[Bug Report] nvmet-tcp: unbalanced percpu_ref_put on data digest error after nvmet_req_init failure causes refcount underflow, use-after-free, and permanent workqueue deadlock

Sun Apr 5 12:55:19 PDT 2026

Hi all,

Just following up on this report. Please let me know if there are any
questions about the analysis or if any additional information would be
helpful.

Thanks,
Shivam Kumar

On Wed, Mar 25, 2026 at 12:29 AM Chaitanya Kulkarni
<chaitanyak at nvidia.com> wrote:
>
> +linux-nvme list as well.
>
> On 3/24/26 21:22, Shivam Kumar wrote:
> > Hi Greg, Christoph, Sagi, Chaitanya
> >
> > Following up on my previous report (percpu_ref underflow in
> > nvmet_tcp_try_recv_ddgst). During testing with the percpu_ref patch
> > applied, I identified a separate vulnerability triggered by the same
> > PoC. This one affects the queue kref (not the SQ percpu_ref) and has a
> > different root cause.

══════════

» Your goal:
Use the bug report thread on nvmet-tcp to answer these short questions.
(a) According to the subject line, an unbalanced call to what occurs on a data digest error?
(b) Which list did Chaitanya Kulkarni add?
(c) What does the separate vulnerability affect, as opposed to the SQ percpu_ref?

══════════

Calculated properties

mBEEF gives a neutral Sn antisite on the In site (site 6 of 6) in Ag2In6Sn (Cm) (27-atom simulation cell) a D(E) averaged from about 0.4 eV below to about 0.4 eV above E_F of 0.399 states/eV per atom.
mBEEF gives 6R-TaSe2 a D(E) averaged from about 0.4 eV below to about 0.4 eV above E_F of 0.538 states/eV per atom.
TASK gives a neutral Mg antisite on the Ta site in MgTaRu2 (Fm-3m) (32-atom simulation cell) a D(E) averaged from about 0.4 eV below to about 0.4 eV above E_F of 0.675 states/eV per atom.
vdW-DF3-opt1 predicts that YRu6As4 (P-6m2) has a D(E) averaged from about 0.4 eV below to about 0.4 eV above E_F of 0.563 states/eV per atom.
TM predicts that MgHf2Pd9 (P4/mmm) has a D(E) averaged from about 0.4 eV below to about 0.4 eV above E_F of 0.545 states/eV per atom.
DFT-PBEsol gives Cu2GeTe3 (Cm) a D(E) averaged from about 0.4 eV below to about 0.4 eV above E_F of 0.235 states/eV per atom, a VRH shear modulus G of 23.52 GPa, a Hill Young's modulus E_H of 62.22 GPa, a Hill-averaged Poisson ratio of 0.323, a v_L (polycrystal) of 3.818 km s⁻¹ and a polycrystalline shear wave velocity of 1.954 km s⁻¹.
DFT-PBEsol predicts that a neutral missing Ge atom (site 3 of 8) in Sn3Ge4 (Cm) (42-atom simulation cell) (remark: doubtful: it relaxed to a cell whose proportions differ from the given one's by over 8%) has a D(E) averaged from about 0.4 eV below to about 0.4 eV above E_F of 0.197 states/eV per atom.
vdW-DF3-opt2 predicts that Ni4ZnAl3 (P4/mmm) has a D(E) averaged from about 0.4 eV below to about 0.4 eV above E_F of 0.465 states/eV per atom.
DFT-PBEsol predicts that beta-ZrSi (Cmcm) has a D(E) averaged from about 0.4 eV below to about 0.4 eV above E_F of 0.336 states/eV per atom.
hybrid DFT (HSE06) predicts that Dy3PdIn5 (P-62m) has a D(E) averaged from about 0.4 eV below to about 0.4 eV above E_F of 0.263 states/eV per atom, a spin polarisation of the electronic states near the Fermi level of 7.47 % and a largest local magnetic moment (spin contribution) of 5.082 μ_B.
DFT (r2SCAN) predicts that Co substituting for Mn (14-fold site) in TiMn3Ir2Al2 (P-4m2) (sublattice concentration 1/12) (remark: doubtful) has a D(E) averaged from about 0.4 eV below to about 0.4 eV above E_F of 0.666 states/eV per atom, a spin polarisation of the electronic states near the Fermi level of -44.79 %, a cell spin magnetic moment of 36.3 μ_B and a largest local magnetic moment (spin contribution) of 3.499 μ_B.
DFT (r2SCAN) predicts that Hf substituting for Zr in Zr2ZnGa3 (R-3m) (sublattice concentration 1/8) has a D(E) averaged from about 0.4 eV below to about 0.4 eV above E_F of 0.430 states/eV per atom.
DFT (r2SCAN) predicts that Ta3Fe (Pm-3n) has a D(E) averaged from about 0.4 eV below to about 0.4 eV above E_F of 0.683 states/eV per atom.
rev-vdW-DF2 predicts that a neutral Cu interstitial in CuCo2Te4 (I4_1/amd) (28-atom simulation cell) has a D(E) averaged from about 0.4 eV below to about 0.4 eV above E_F of 0.462 states/eV per atom.
DFT (r2SCAN) gives a neutral Rh vacancy in MnRh2TeO8 (P2/m) (24-atom cell) (remark: doubtful) a D(E) averaged from about 0.4 eV below to about 0.4 eV above E_F of 0.273 states/eV per atom, a spin polarisation of the electronic states near the Fermi level of 69.23 %, a cell spin magnetic moment of 3.005 μ_B and a largest local magnetic moment (spin contribution) of 2.625 μ_B.
HISS predicts that a neutral H interstitial in Mg4Pd3 (R-3) (28-atom simulation cell) has a D(E) averaged from about 0.4 eV below to about 0.4 eV above E_F of 0.292 states/eV per atom.
optB88-vdW predicts that Cs2Tl2Te2S (P-1) has a D(E) averaged from about 0.4 eV below to about 0.4 eV above E_F of 0.327 states/eV per atom.
r2SCAN-L predicts that InCoF6 (R-3) (remark: doubtful: the run may have ended in a false, metastable or unconverged electronic or spin state) has a D(E) averaged from about 0.4 eV below to about 0.4 eV above E_F of 0.370 states/eV per atom and a spin polarisation of the electronic states near the Fermi level of -92.06 %.
HISS gives La substituting for Zr in C15 ZrCo2 (Fd-3m) (1 in 8) a D(E) averaged from about 0.4 eV below to about 0.4 eV above E_F of 0.656 states/eV per atom.
DFT (LDA) gives SnTiNb2S8 (C2) a D(E) averaged from about 0.4 eV below to about 0.4 eV above E_F of 0.447 states/eV per atom.
BEEF-vdW predicts that I substituting for S in 2H-NbS2 (sublattice concentration 1/16) (remark: doubtful: the cells may differ in a second way, such as a distortion that only some of them made, so their differences needn't come from the stated change) has a D(E) averaged from about 0.4 eV below to about 0.4 eV above E_F of 0.607 states/eV per atom.
hybrid DFT (HSE06) gives Au substituting for Pd (site 2 of 4) in Pd9AgBi2 (P4/mmm) (sublattice concentration 1/18) a D(E) averaged from about 0.4 eV below to about 0.4 eV above E_F of 0.320 states/eV per atom.
SG4 gives BaHg2AlGe (C2) a D(E) averaged from about 0.4 eV below to about 0.4 eV above E_F of 0.334 states/eV per atom.
DFT (r2SCAN) predicts that N substituting for Se in La5GaSe4 (I4/m) (1 in 12) has a D(E) averaged from about 0.4 eV below to about 0.4 eV above E_F of 0.414 states/eV per atom.
hybrid DFT (HSE06) gives La2O (P4/mmm) a D(E) averaged from about 0.4 eV below to about 0.4 eV above E_F of 0.729 states/eV per atom.
DFT (r2SCAN) gives a neutral missing Mg atom in CaMgRh2Ge2 (C2/m) (24-atom simulation cell) a D(E) averaged from about 0.4 eV below to about 0.4 eV above E_F of 0.450 states/eV per atom.
DFT (r2SCAN) predicts that a neutral Co antisite on the Pt site in Co2PtNi (P4/mmm) (32-atom simulation cell) has a D(E) averaged from about 0.4 eV below to about 0.4 eV above E_F of 0.815 states/eV per atom, a spin polarisation of the electronic states near the Fermi level of -66.47 %, a cell spin magnetic moment of 42.37 μ_B and a largest local magnetic moment (spin contribution) of 2.097 μ_B.
HSE06+D3(BJ) predicts that a neutral Te antisite on the Pt site (next to 2 S and 4 Te) in ordered PtS0.5Se0.75Te0.75 (P1) (24-atom simulation cell) has a D(E) averaged from about 0.4 eV below to about 0.4 eV above E_F of 0.184 states/eV per atom.
rev-vdW-DF2 gives Ti2Nb3CN4 (P-6m2) a D(E) averaged from about 0.4 eV below to about 0.4 eV above E_F of 0.474 states/eV per atom.
DFT-PBEsol predicts that a neutral O interstitial in La2H5 (I41/amd) (28-atom cell) (remark: doubtful: the average over energy may be far from the value at the Fermi level itself, and can even change the other way) has a D(E) averaged from about 0.4 eV below to about 0.4 eV above E_F of 0.143 states/eV per atom.
r2SCAN+D3(BJ) gives a neutral H interstitial in Zr4C2NO (R-3m) (32-atom simulation cell) a D(E) averaged from about 0.4 eV below to about 0.4 eV above E_F of 0.285 states/eV per atom.
DFT-PBEsol gives Sn substituting for Cr in C15 NbCr2 (sublattice concentration 1/16) a D(E) averaged from about 0.4 eV below to about 0.4 eV above E_F of 1.002 states/eV per atom.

══════════

» Response to this task:
(a) percpu_ref_put
(b) The linux-nvme list
(c) The queue kref